[Selected extract]

Defense Against Adversarial Attacks on Audio DeepFake Detection

Authors: Piotr Kawa, Marcin Plata, Piotr Syga

Published: 2022-12-30 08:41:06+00:00

AI Summary

This research evaluates the robustness of three audio deepfake detection architectures against adversarial attacks. The authors introduce a novel adaptive adversarial training method to enhance the robustness of these detectors, notably adapting RawNet3 for deepfake detection for the first time.

Abstract

Audio DeepFakes (DF) are artificially generated utterances created using deep learning, with the primary aim of fooling the listeners in a highly convincing manner. Their quality is sufficient to pose a severe threat in terms of security and privacy, including the reliability of news or defamation. Multiple neural network-based methods to detect generated speech have been proposed to prevent the threats. In this work, we cover the topic of adversarial attacks, which decrease the performance of detectors by adding superficial (difficult to spot by a human) changes to input data. Our contribution contains evaluating the robustness of 3 detection architectures against adversarial attacks in two scenarios (white-box and using transferability) and enhancing it later by using adversarial training performed by our novel adaptive training. Moreover, one of the investigated architectures is RawNet3, which, to the best of our knowledge, we adapted for the first time to DeepFake detection.


Key findings
Adversarial attacks significantly reduce the effectiveness of audio deepfake detectors. The proposed adaptive adversarial training method substantially improves the robustness of the LCNN model against both white-box and transferability attacks, with acceptable performance on clean data. RawNet3 shows inherent robustness.
Approach
The study evaluates the robustness of three audio deepfake detection models (LCNN, RawNet3, SpecRNet) against various adversarial attacks (FGSM, PGD, FAB) in white-box and transferability scenarios. It then employs a novel adaptive adversarial training method to improve the models' resistance to these attacks.
Datasets
ASVspoof2021 (DF subset), FakeAVCeleb, and WaveFake datasets, comprising a total of 41,217 real and 702,269 fake samples generated using over 100 deepfake methods.
Model(s)
LCNN, RawNet3, SpecRNet
Author countries
Poland

[Assignment]
According to the text on audio deepfake detection above, which three adversarial attacks were the detectors evaluated against?

[Available data]

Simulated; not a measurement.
{"formula": "Lu2Si2O7", "space_group": "C2/m", "property": "point defect", "of": {"defect": "Mg on Lu's site"}, "method": {"name": "HSE06 supercell at one k-point, with the atoms relaxed from where r²SCAN left them after a search in PBEsol, and corrected for its size, with r²SCAN's changes of energy in a larger supercell of 132 atoms", "program": "VASP 6.6.1, with our DFT code for the band gap and the permittivities, and pydefect 0.10.1 for the correction", "known_error": "Only two deep acceptors' levels were checked, which were 0.06 and 0.13 eV deeper than measured; it binds localised holes less deeply than our study in r²SCAN, by up to 2 eV in the widest gaps; those tests had no larger supercell and no relaxation in the hybrid."}, "notes": ["Charges from +3 to −1 were calculated, in a supercell of 66 atoms whose images lie 9.5 Å apart. There, at one mean-value k-point, away from Γ, VASP relaxed 31 defect structures with PBEsol, and then, with r²SCAN, the best at each charge that the defect held. A relaxation stops, often at its first step in the second functional, once it is predicted to gain under 4 meV more in the first or 8 meV in the second, and that gain is counted. One that runs out of steps may have up to 50 meV left. The size correction (after Kumagai and Oba) uses a static permittivity of 7.8 to 9.3 by axis.", "This Mg has no valence electron left to give once the defect's charge is −1, so at +1 the further holes are on the host's atoms, some of which may have formed a new bond. Only the nearest neighbours are listed, so longer bonds may be left out.", "The remaining notes are on the crystal's structure and ground state.", "The gap in r²SCAN is typically 20 to 30% too narrow, by our tests."], "caution": "Some of these results are doubtful; see the notes after them.", "values": {"host_band_gap_eV": 6.54, "stable_charges": [2, 1, 0, -1], "further_charges_may_be_stable": true, "transition_levels": [{"charges": "+2/+1", "above_valence_band_eV": 0.32, "below_conduction_band_eV": 6.21}, {"charges": "+1/0", "above_valence_band_eV": 0.43, "below_conduction_band_eV": 6.11}, {"charges": "0/-1", "above_valence_band_eV": 0.93, "below_conduction_band_eV": 5.61}], "capture_of_a_carrier": {"charge_before": 0, "captures": "electron", "zero_phonon_line_eV": 5.61, "relaxation_energy_eV": 1.42, "mean_phonon_energy_meV": 71, "huang_rhys_factor": 19.9, "classical_barrier_to_nonradiative_capture_eV": 3.08, "emission_peak_if_radiative_eV": 4.19, "emission_width_at_300_K_eV": 0.8}}, "structure": {"cell": {"a": 6.758, "b": 8.831, "c": 4.727, "beta": 102.09}, "sites": [["Lu", "4g", 0, 0.3076, 0], ["Si", "4i", 0.22, 0, 0.4113], ["O", "2c", 0, 0, 0.5], ["O", "4i", 0.3846, 0, 0.7153], ["O", "8j", 0.2362, 0.1515, 0.2197]], "relaxed_in": "r²SCAN", "starting_structure": "a measured one from the Crystallography Open Database"}, "ground_state": {"method": "r²SCAN", "program": "our DFT code", "energy_above_hull_meV_per_atom": 0, "magnetic_order": "none"}, "notes_on_the_results": {"notes": ["VASP then relaxed the perfect cell and six of the defect's structures in HSE06, on the same lattice. The perfect cell's atoms moved by up to 0.01 Å, which gained 0.01 eV, and the defect's structures were given the same moves beforehand. The valence-band top is the perfect cell's highest level, moved by r²SCAN's step from its k-point to the true top, and the gap of 6.5 eV is HSE06's by our DFT code.", "With r²SCAN, VASP also relaxed the states that are stable or nearly so in a larger supercell, of 132 atoms whose images lie 12.6 Å apart, and corrected them likewise. That changed their energies by −0.02 eV at 0 and 0.00 eV at −1. HSE06 wasn't run in that cell, and its energies at those charges are given the same changes.", "As the Fermi level rises through the gap, the defect's charge goes from +2 to +1, then 0, then −1. (+2/+1) lies 0.32 eV above the valence-band top and 6.21 eV below the conduction-band bottom. (+1/0) lies 0.43 eV above the valence-band top and 6.11 eV below the conduction-band bottom. (0/−1) lies 0.93 eV above the valence-band top and 5.61 eV below the conduction-band bottom.", "Counting from the valence-band top, the study from r²SCAN's energies, in the same gap, has (0/−1) at 1.60 eV. That study's energy at a charge of 0 isn't plain r²SCAN's, whose self-interaction tends to spread a carrier. The trapped hole's energy is taken from its orbital, as calculated in the same structure without that carrier.", "At a charge of −1, it has 6 O at 2.11 to 2.26 Å, where Lu had 6 O at 2.20 to 2.28 Å. At a charge of 0, with one unpaired electron and 71% of the atoms' spin on one O, it has 6 O at 2.05 to 2.32 Å, where Lu had 6 O at 2.20 to 2.28 Å. At a charge of +1, it has 6 O at 2.03 to 2.37 Å, where Lu had 6 O at 2.20 to 2.28 Å, and lies 0.4 Å off the site, and one O atom has moved 1.1 Å off its site. At a charge of +2, with one unpaired electron and 91% of the atoms' spin on two O, it has 5 O at 1.96 to 2.14 Å, where Lu had 6 O at 2.20 to 2.28 Å (of which 1 O is now 3.14 Å away), and lies 0.6 Å off the site, and one O atom has moved 2.1 Å off its site.", "The defect's own relaxation in HSE06 gained 0.12 eV at +3, 0.43 eV at +2, 0.05 eV at +1, 0.42 eV at 0 and 0.00 eV at −1. With self-interaction taken out, the study in r²SCAN traps a hole 1.60 eV from the valence-band top, at a charge of 0. Methods can differ by half an eV or more on such a carrier, even on one structure.", "At a charge of 0 the defect can capture an electron from the conduction-band bottom, which frees 5.61 eV. The atoms then move, by 3.1 amu^½ Å in mass-weighted distance, and give 1.42 eV to phonons, so the emission peaks at 4.19 eV. Of that relaxation, 0.39 eV is the correction for the cell's size, mostly for the ions' polarisation beyond it. The motion and its forces are only those within the cell. By the forces that set off that motion, the phonons' mean energy is 71 meV, and so the Huang–Rhys factor is 20. That makes the band 0.75 eV wide at half its height in the cold, and 0.80 eV at 300 K. The two states' parabolas cross 3.1 eV up, which is the classical barrier to capture without light. Any error in HSE06's gap passes into these energies. Stiff modes rule the phonons' mean energy, so the Huang–Rhys factor is a lower bound. In our one test, HSE06 put the emission of C in GaN 0.6 eV too low.", "At a charge of 0 at least one starting structure didn't settle, or rearranged the whole cell, and is left out.", "No starting structure put a second hole into the first one's distortion, so a state with two may lie lower than any here, which would deepen its level or add one.", "The charge +1 is stable by only 0.05 eV, which is within this method's error, so it may not be stable at all. In the study in r²SCAN, the last hole at a charge of +1 is bound hardly more deeply, if at all, than one that traps itself in the perfect crystal, which gains 0.83 eV with its self-interaction avoided. So it may belong or pass to the host, and that charge may not be stable. HSE06 often makes so wide a gap too narrow, by a few tenths of an eV or, in the widest, by over 2 eV, so levels may lie further from one edge or both than is given, and one just inside the true gap may be missed."]}, "run_times": {"this_property": ["Our DFT code, r²SCAN single point (11 atoms, 75 k-points): 6 s on 4 vCPUs (Intel Xeon 6975P-C).", "Our DFT code, HSE06 single point with band energies (11 atoms, 36 k-points, bands at 4 k-points): 41 s on 16 vCPUs (AMD EPYC).", "Our DFT code, r²SCAN single point with band energies (11 atoms, 144 k-points, bands at 4 k-points): 12 s on 4 vCPUs (AMD EPYC).", "Our DFT code, r²SCAN DFPT Γ-point phonons, permittivity and Born charges with their ground state (11 atoms, 75 k-points, further k-points of its own for the field's response): 27 s on 16 vCPUs (AMD EPYC).", "pydefect, finite-size charge corrections, 47 runs: 2 to 4 s each on 4 vCPUs, summing to 1.8 min.", "Its runs, timed or not, include those on the perfect crystal, and the semilocal search for the defect's structures."]}}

[Solution to this task]
FGSM, PGD, and FAB.